Paul Greenbergs article about the Gulf Oysters after the BP oil spill.





Paul Greenberg's article  from The Times of London
April 14 2011 12:01AM
First wrecked by Hurricane Katrina, then ruined
during BP’s disastrous oil spill, the Gulf oyster beds
are in jeopardy
Just off the coast of Empire, Louisiana, about 40 miles north of
where BP’s Deepwater Horizon rig sank into the sea a year ago,
Captain Eric Buras steers an open-decked barge in a tight circle.
His two crew members, Raymond Sylve and his son Emmett,
stand at a cleaning table, hammer- headed hatchets at the ready.
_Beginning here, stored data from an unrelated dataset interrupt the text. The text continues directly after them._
Q: What does rev-vdW-DF2 give for MnTe2 (Cmce) (-0.8% biaxial strain in the (001) plane)?
A: The ΔE vs. the undeformed cell is 0.584 meV atom⁻¹ and the average in-plane stress (tensile positive) is -0.405 GPa.

Task: estimate the BLYP result for AgCd₂GaSe₄ (Cm, monoclinic) (-1% biaxial strain parallel to (010)).
Answer: ΔE vs. the undeformed cell 1.114 meV atom⁻¹ and average in-plane stress (tensile positive) -0.590 GPa

Task: estimate the PET-OMat-S (machine-learned potential) result for L12 VPd₃ (under uniaxial strain of +4.5% in the [001] direction).
Answer: ΔE vs. the undeformed cell 13.88 meV atom⁻¹ and uniaxial stress (tension positive) 6.671 GPa

Task: estimate the PBEsol result for h-WO₃ (P6/mmm, hexagonal) (applied [11̄00]–[0001] shear of +2.25%).
Answer: ΔE vs. the undeformed cell 1.425 meV atom⁻¹ and σ_shear 1.341 GPa

Q: What does SevenNet-0 (machine-learned potential) give for Ta₈Nb₂Pd (C2/m, monoclinic) (under uniaxial strain of +0.8% in the [010] direction)?
A: The ΔE vs. the undeformed cell is 0.226 meV atom⁻¹ and the uniaxial stress (tension positive) is 0.490 GPa.

Q: What does SevenNet-0 (machine-learned potential) give for CaB₄O₇ (Cmcm, orthorhombic) (+3.6% biaxial strain parallel to (001))?
A: The ΔE vs. the undeformed cell is 20.44 meV atom⁻¹ and the average in-plane stress (tensile positive) is 8.431 GPa.

Q: What does PET-MAD-S 1.6 (machine-learned potential) give for Nb₂SeS (Cm, monoclinic) (-1% biaxial strain parallel to (001))?
A: The ΔE vs. the undeformed cell is 2.777 meV atom⁻¹ and the average in-plane stress (tensile positive) is -2.587 GPa.

Task: estimate the PET-MAD-S 1.6 (machine-learned potential) result for Cd4Te3Se (P-43m) (+1.6% biaxial strain in the (001) plane, other dimensions held).
Answer: ΔE vs. the undeformed cell 4.381 meV atom⁻¹ and average in-plane stress (tensile positive) 1.266 GPa

Q: What does LDA give for Zr₂PtS₆ (P3̄1m, trigonal) (+1% biaxial strain parallel to (0001))?
A: The ΔE vs. the undeformed cell is 1.481 meV atom⁻¹ and the average in-plane stress (tensile positive) is 1.229 GPa.

Task: estimate the PET-OMAD-S (machine-learned potential) result for VNiGe (P6̄m2, hexagonal) (applied [0001]–[11̄00] shear of +3%).
Answer: ΔE vs. the undeformed cell 3.017 meV atom⁻¹ and σ_shear 2.590 GPa

Task: estimate the r2SCAN result for rhombohedral LaCoO₃ (-0.5% biaxial strain parallel to (0001)).
Answer: ΔE vs. the undeformed cell 0.729 meV atom⁻¹ and average in-plane stress (tensile positive) -1.863 GPa

Task: estimate the r2SCAN result for TiTaCu₅Pt (Pmm2, orthorhombic) ((001) plane strained biaxially by -3.6%, remaining dimensions unchanged) (remark: doubtful).
Answer: ΔE vs. the undeformed cell 45.44 meV atom⁻¹

Task: estimate the PET-OMat-S (machine-learned potential) result for Ba₃FeSn₂O₉ (P3̄m1, trigonal) (under uniaxial strain of -0.8% in the [112̄0] direction).
Answer: ΔE vs. the undeformed cell 0.542 meV atom⁻¹ and uniaxial stress (tension positive) -1.504 GPa

Q: What does EAM (force field) give for Mo₂Ag₃Co₃ (Amm2, orthorhombic) (under uniaxial strain of -3% in the [010] direction)?
A: The ΔE vs. the undeformed cell is 5.837 meV atom⁻¹ and the uniaxial stress (tension positive) is -4.251 GPa.

Task: estimate the PET-OMat-S (machine-learned potential) result for Ir₃Co₄ (R3m, rhombohedral) ([11̄00] axis strained by +2%, remaining dimensions unchanged).
Answer: ΔE vs. the undeformed cell 7.088 meV atom⁻¹ and uniaxial stress (tension positive) 8.607 GPa

Q: What does r2SCAN give for Ga₅AsSb₄ (I4̄, tetragonal) ((110) plane strained biaxially by +1.5%, remaining dimensions unchanged)?
A: The ΔE vs. the undeformed cell is 4.795 meV atom⁻¹ and the average in-plane stress (tensile positive) is 1.916 GPa.

Task: estimate the r2SCAN result for Hf₃PbO (Cmcm, orthorhombic) (-1% biaxial strain parallel to (010)) (remark: doubtful).
Answer: ΔE vs. the undeformed cell 2.238 meV atom⁻¹

Q: What does PET-OMAD-S (machine-learned potential) give for L12 Pt3Ag (Pm-3m) (-1% uniaxial strain along [110])?
A: The ΔE vs. the undeformed cell is 0.909 meV atom⁻¹ and the uniaxial stress (tension positive) is -1.982 GPa.

Task: estimate the GFN1-xTB (tight binding) result for Pb3CdSe4 (P4/mmm) (-1% biaxial strain in the (100) plane).
Answer: ΔE vs. the undeformed cell 1.902 meV atom⁻¹ and average in-plane stress (tensile positive) -1.181 GPa

Q: What does r2SCAN give for D024 TiPt₃ (P6₃/mmc, hexagonal) ((101̄0) plane strained biaxially by +1.5%, remaining dimensions unchanged) (remark: doubtful)?
A: The ΔE vs. the undeformed cell is 11.81 meV atom⁻¹.

Q: What does PET-OMat-S (machine-learned potential) give for WZ InP ((101̄0) plane strained biaxially by -2.4%, remaining dimensions unchanged)?
A: The ΔE vs. the undeformed cell is 13.84 meV atom⁻¹ and the average in-plane stress (tensile positive) is -3.697 GPa.

Task: estimate the PET-MAD-S 1.6 (machine-learned potential) result for KCN₅O₂ (Cc, monoclinic) (-0.5% biaxial strain parallel to (001)).
Answer: ΔE vs. the undeformed cell 0.016 meV atom⁻¹ and average in-plane stress (tensile positive) -0.072 GPa

Q: What does PET-OMAD-S (machine-learned potential) give for wurtzite-derived Zn₂PN₃ (+1% biaxial strain parallel to (001))?
A: The ΔE vs. the undeformed cell is 2.448 meV atom⁻¹ and the average in-plane stress (tensile positive) is 3.709 GPa.

Q: What does SevenNet-0 (machine-learned potential) give for ZrNbCN (Pmma, orthorhombic) ((001) plane strained biaxially by +1%, remaining dimensions unchanged)?
A: The ΔE vs. the undeformed cell is 4.503 meV atom⁻¹ and the average in-plane stress (tensile positive) is 5.947 GPa.

Q: What does rVV10 give for Si₂C₃ (Imma, orthorhombic) (+0.8% biaxial strain parallel to (010))?
A: The ΔE vs. the undeformed cell is 2.479 meV atom⁻¹ and the average in-plane stress (tensile positive) is 4.364 GPa.

Task: estimate the MEAM (force field) result for Ti (P6/mmm, hexagonal) (under uniaxial strain of +1% in the [0001] direction).
Answer: ΔE vs. the undeformed cell 0.457 meV atom⁻¹ and uniaxial stress (tension positive) 1.125 GPa

Task: estimate the rev-vdW-DF2 result for InAlSb₂ (R3m, rhombohedral) ((0001) plane strained biaxially by +2%, remaining dimensions unchanged).
Answer: ΔE vs. the undeformed cell 8.143 meV atom⁻¹ and average in-plane stress (tensile positive) 1.851 GPa

Task: estimate the PET-OMat-S (machine-learned potential) result for Co4NiCu5 (Cm) (+2.4% biaxial strain in the (100) plane, other dimensions held).
Answer: ΔE vs. the undeformed cell 14.29 meV atom⁻¹ and average in-plane stress (tensile positive) 7.963 GPa

Task: estimate the PET-OMat-S (machine-learned potential) result for TaNb2Co2Al7 (Cm) (-1.5% uniaxial strain along [010]).
Answer: ΔE vs. the undeformed cell 3.024 meV atom⁻¹ and uniaxial stress (tension positive) -4.359 GPa

Task: estimate the PET-MAD-S 1.6 (machine-learned potential) result for Cs₂PoI₆ (Fm3̄m, cubic) (+4.5% biaxial strain parallel to (110)).
Answer: ΔE vs. the undeformed cell 11.28 meV atom⁻¹ and average in-plane stress (tensile positive) 0.748 GPa

Q: What does PET-OMat-S (machine-learned potential) give for α-Mg₂C₃ ((001) plane strained biaxially by +2%, remaining dimensions unchanged)?
A: The ΔE vs. the undeformed cell is 7.374 meV atom⁻¹ and the average in-plane stress (tensile positive) is 4.472 GPa.

Q: What does MS1 give for PdSn₄ (Ccce, orthorhombic) (under uniaxial strain of +3% in the [100] direction) (remark: doubtful: the cell may not be fully relaxed)?
A: The ΔE vs. the undeformed cell is 6.140 meV atom⁻¹ and the uniaxial stress (tension positive) is 2.331 GPa.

After five circles, Buras throws a lever and the boat’s dredge
emerges from the deep and comes up over the
railing. Shrakkkkhroars the chain link holding bag and around
50 wild Louisiana oysters, each as big as a man’s clenched fist,
spill out on to the table.
As the Sylves work at the clumps with their hatchets, breaking
them down into individual animals, Buras grabs one, wedges a
knife into its hinge, prises it open and severs the meat’s
ligaments with a sweep of the knife. The liquor and the waters of
the Gulf mix in the shell. “You wanna eat one?” he asks.
I think seriously for moment about last year’s spill and the
suffering the Louisiana fishing community has endured. The
stories of fishermen who had lost their boats and their oyster
beds in Hurricane Katrina in 2005, who were on the verge of
gaining some of it back with an anticipated bumper crop in 2010
— only to lose as much as 80 per cent of their oysters in the spill.
I think about the reams of government data saying the seafood is
safe, the counter-narratives from a few in the bayous that say it is
not, and the rumours whispered in oyster country that the
dispersant Corexit is still being sprayed in nighttime sorties
whenever a random slick bubbles up from the mud. Then in the
way one addresses a muddy-shelled Louisiana oyster fresh from
the muck, I press my lips to the very center of the meat and
inhale the whole briny mass. Not a whiff of taint. It is delicious, if
a bit warm.
William Thackeray wrote that eating an American oyster was
“like eating a baby”. Presumably the author was referring to the
tremendous size of the Crassostrea virginica he encountered
when Stateside, a totally different genus from Ostrea edulis, the
smaller European oyster eaten from Colchester to Belon. But
Thackeray might also have had his gag reflex triggered by the
sheer abundance of American oysters that once paved the nearshore
waters not only of Louisiana, but most of the American
coast.
Back then, as Mark Kurlansky tells in his book The Big Oyster,
New Yorkers consumed on average 600-700 locally caught
oysters per year. Billions inhabited New York harbour.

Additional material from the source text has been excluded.